Deductions for the costs of earning interest, share dividends, or income from other investments.

Last updated 25 April 2023

Interest income expenses

You can claim a deduction for account-keeping fees you incur on an account held for investment purposes, such as a cash management account. You will find these fees listed on your statements.

If you have a joint account, you can only claim your share of the fees, charges or taxes on the account. For example, if you hold an equal share in an account with your spouse, you can only claim half of any allowable account-keeping fees.

You can't claim a deduction for interest you incur on a personal tax debt. For example, you can't claim the interest on a loan you take to pay your personal tax debt.

Investment seminars

If you attend an investment seminar about an existing investment, you may be entitled to claim a deduction for the portion of your expenses that relate to earning investment income.

You can't claim a deduction to attend a seminar about something you're considering investing in, even if you subsequently invest in it.

Dividend and share income expenses

What you can claim

You can claim a deduction for costs you incur to invest in shares, such as:

  • ongoing management fees or retainers
  • fees for advice about changes in your investment mix
  • the portion of your costs that are for managing your investments, such as:    
    • some travel expenses, for example to attend the annual general meeting of a company you hold shares in
    • the cost of specialist investment journals and subscriptions
    • borrowing costs and interest
    • the cost of internet access
    • the decline in value of your computer
  • 50% of the Listed investment company (LIC) capital gain amount – if you were an Australian resident when a listed investment company paid you a dividend, and the dividend included a LIC capital gain amount.

What you can't claim

When you invest in shares, you can't claim:

  • fees you incur for drawing up an investment plan, unless you are carrying on an investment business
  • some interest expenses where you borrow money under a capital protected borrowing arrangement to buy shares, units in unit trusts and stapled securities.
    The interest is treated as the cost of the capital protection feature
  • brokerage fees and other transaction costs (but you can include these costs to work out your capital gains tax when you sell the shares).

Interest you pay on borrowed money

If you borrow money to buy shares or related investments from which you earn dividends or other assessable income, you can claim a deduction for the interest you pay.

Only interest expenses you incur for an income-producing purpose are deductible.

If you use the money you borrow for both private and income-producing purposes, you must apportion the interest between each purpose.

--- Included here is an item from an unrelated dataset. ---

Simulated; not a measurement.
{"formula": "TaNbRu2Sb2", "space_group": "Pm", "property": "Mössbauer parameters", "of": {"nucleus": "121Sb"}, "method": {"name": "r²SCAN", "program": "dft", "known_error": "In our tests its isomer shifts missed 16 measured ones by 0.5 mm/s on average, and its quadrupole couplings missed 83 measured ones of various elements, three of them Sb's, by 10% in the median."}, "notes": ["The parameters are for atoms at rest. Velocities are for the γ ray of 37.13 keV. The coupling is eQVzz, for the ground level's tabulated quadrupole moment Q of −543 mb (Stone, IAEA, INDC(NDS)-0833, 2021). A site's number counts its element's sites in the structure's order.", "The isomer shift is against InSb, from the density at the nucleus by a straight line that is fitted to the measured shifts of 16 sites. In our tests that line put InSb itself at +0.47 mm/s, and not at zero. How well it ranks similar crystals hasn't been tested.", "Spin–orbit coupling is left out, which can move the gradients at and beside Ta and Sb. In our tests it moved some heavy elements' by next to nothing, and Bi's in Bi₂Se₃ by over half."], "caution": "The crystal's structure or ground state is in some doubt; see the notes after the results.", "values": {"sites": {"Sb1": {"isomer_shift_mm_per_s": 2.9, "quadrupole_coupling_mm_per_s": -0.93, "Vzz_1e21_V_per_m2": 2.13, "asymmetry": 0.11, "Vzz_axis": "at 54° to its shortest bond (to Ru)"}, "Sb2": {"isomer_shift_mm_per_s": 2.98, "quadrupole_coupling_mm_per_s": -0.57, "Vzz_1e21_V_per_m2": 1.3, "asymmetry": 0.07, "Vzz_axis": "at 57° to its shortest bond (to Ru)"}, "Sb3": {"isomer_shift_mm_per_s": 2.83, "quadrupole_coupling_mm_per_s": -0.48, "Vzz_1e21_V_per_m2": 1.1, "asymmetry": 0.78, "Vzz_axis": "at 53° to its shortest bond (to Ru)"}, "Sb4": {"isomer_shift_mm_per_s": 2.96, "quadrupole_coupling_mm_per_s": 0.35, "Vzz_1e21_V_per_m2": -0.8, "asymmetry": 0.15, "Vzz_axis": "towards a neighbouring Ru"}, "Sb5": {"isomer_shift_mm_per_s": 2.98, "quadrupole_coupling_mm_per_s": 0.37, "Vzz_1e21_V_per_m2": -0.85, "asymmetry": 0.04, "Vzz_axis": "towards a neighbouring Ru"}, "Sb6": {"isomer_shift_mm_per_s": 3.05, "quadrupole_coupling_mm_per_s": 0.45, "Vzz_1e21_V_per_m2": -1.04, "asymmetry": 0.69, "Vzz_axis": "at 54° to its shortest bond (to Ru)"}, "Sb7": {"isomer_shift_mm_per_s": 2.9, "quadrupole_coupling_mm_per_s": 0.56, "Vzz_1e21_V_per_m2": -1.27, "asymmetry": 0.37, "Vzz_axis": "along c"}, "Sb8": {"isomer_shift_mm_per_s": 3.03, "quadrupole_coupling_mm_per_s": 0.92, "Vzz_1e21_V_per_m2": -2.11, "asymmetry": 0.06, "Vzz_axis": "at 54° to its shortest bond (to Ru)"}}, "mean_isomer_shift_mm_per_s": 2.95}, "structure": {"cell": {"a": 8.709, "b": 4.354, "c": 13.063, "beta": 109.47}, "sites": [["Ta", "1a", 0, 0, 0], ["Ta", "1a", 0.2499, 0, 0.5], ["Ta", "1a", 0.5, 0, 0.0001], ["Ta", "1b", 0.125, 0.5, 0.75], ["Nb", "1a", 0.7503, 0, 0.5003], ["Nb", "1b", 0.3749, 0.5, 0.2501], ["Nb", "1b", 0.6252, 0.5, 0.7503], ["Nb", "1b", 0.8751, 0.5, 0.25], ["Ru", "1a", 0.1876, 0, 0.8751], ["Ru", "1a", 0.437, 0, 0.3753], ["Ru", "1a", 0.6877, 0, 0.8756], ["Ru", "1a", 0.9383, 0, 0.3753], ["Ru", "1b", 0.0623, 0.5, 0.1245], ["Ru", "1b", 0.3118, 0.5, 0.625], ["Ru", "1b", 0.5622, 0.5, 0.1245], ["Ru", "1b", 0.8134, 0.5, 0.6255], ["Sb", "1a", 0.125, 0, 0.25], ["Sb", "1a", 0.3748, 0, 0.7501], ["Sb", "1a", 0.6249, 0, 0.25], ["Sb", "1a", 0.8754, 0, 0.7503], ["Sb", "1b", 0.0004, 0.5, 0.5002], ["Sb", "1b", 0.25, 0.5, -0.0001], ["Sb", "1b", 0.4998, 0.5, 0.5002], ["Sb", "1b", 0.75, 0.5, 0.0001]], "relaxed_in": "r²SCAN", "starting_structure": "a calculated one from the Open Quantum Materials Database"}, "ground_state": {"method": "r²SCAN", "program": "dft", "energy_above_hull_meV_per_atom": 0, "magnetic_order": "none"}, "notes_on_the_results": {"notes": ["By Löwdin's projections, Sb1's valence shell holds 1.45 s and 3.53 p electrons, of which the p orbital along the axis of Vzz holds 1.17 electrons, and the two across it 1.18 each on average; Sb2's valence shell holds 1.46 s and 3.54 p electrons, of which the p orbital along the axis of Vzz holds 1.18 electrons, and the two across it 1.18 each on average; Sb8's valence shell holds 1.45 s and 3.53 p electrons, of which the p orbital along the axis of Vzz holds 1.18 electrons, and the two across it 1.17 each on average. These counts move charge from anions to cations, so they compare only between sites with like neighbours, and to about 0.03 electron. In our tests an imbalance of under 0.2 electron followed the gradient poorly. In a few test crystals an s electron was worth about −19 mm/s of shift, and a p electron +1.", "The remaining notes are on the crystal's structure and ground state.", "Without spin–orbit coupling, a narrow gap in r²SCAN of a compound of Sb, Te, Hg or Tl can be too wide as well as too narrow."]}, "run_times": {"this_property": ["r²SCAN single point with electric field gradients (24 atoms, 100 k-points): 39 s on 16 vCPUs (AMD EPYC).", "r²SCAN single point (24 atoms, 100 k-points): 61 s on 16 vCPUs (AMD EPYC).", "Together these used 27 vCPU-minutes."]}}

You can't claim a deduction if you receive an exempt dividend or other exempt income.

Rental and holiday home expenses

If you own a rental property, including a holiday home, see the Rental property guide.

Forestry managed investment scheme deduction

If you make payments to a forestry managed investment scheme (FMIS), you may be able to claim a deduction for these payments if you:

  • currently hold a forestry interest in an FMIS, or held a forestry interest in an FMIS during the income year, and
  • have paid an amount to a forestry manager of an FMIS under a formal agreement.

You can only claim a deduction if the forestry manager has advised you that the FMIS satisfies the 70% direct forestry expenditure rule in Division 394 of the Income Tax Assessment Act 1997.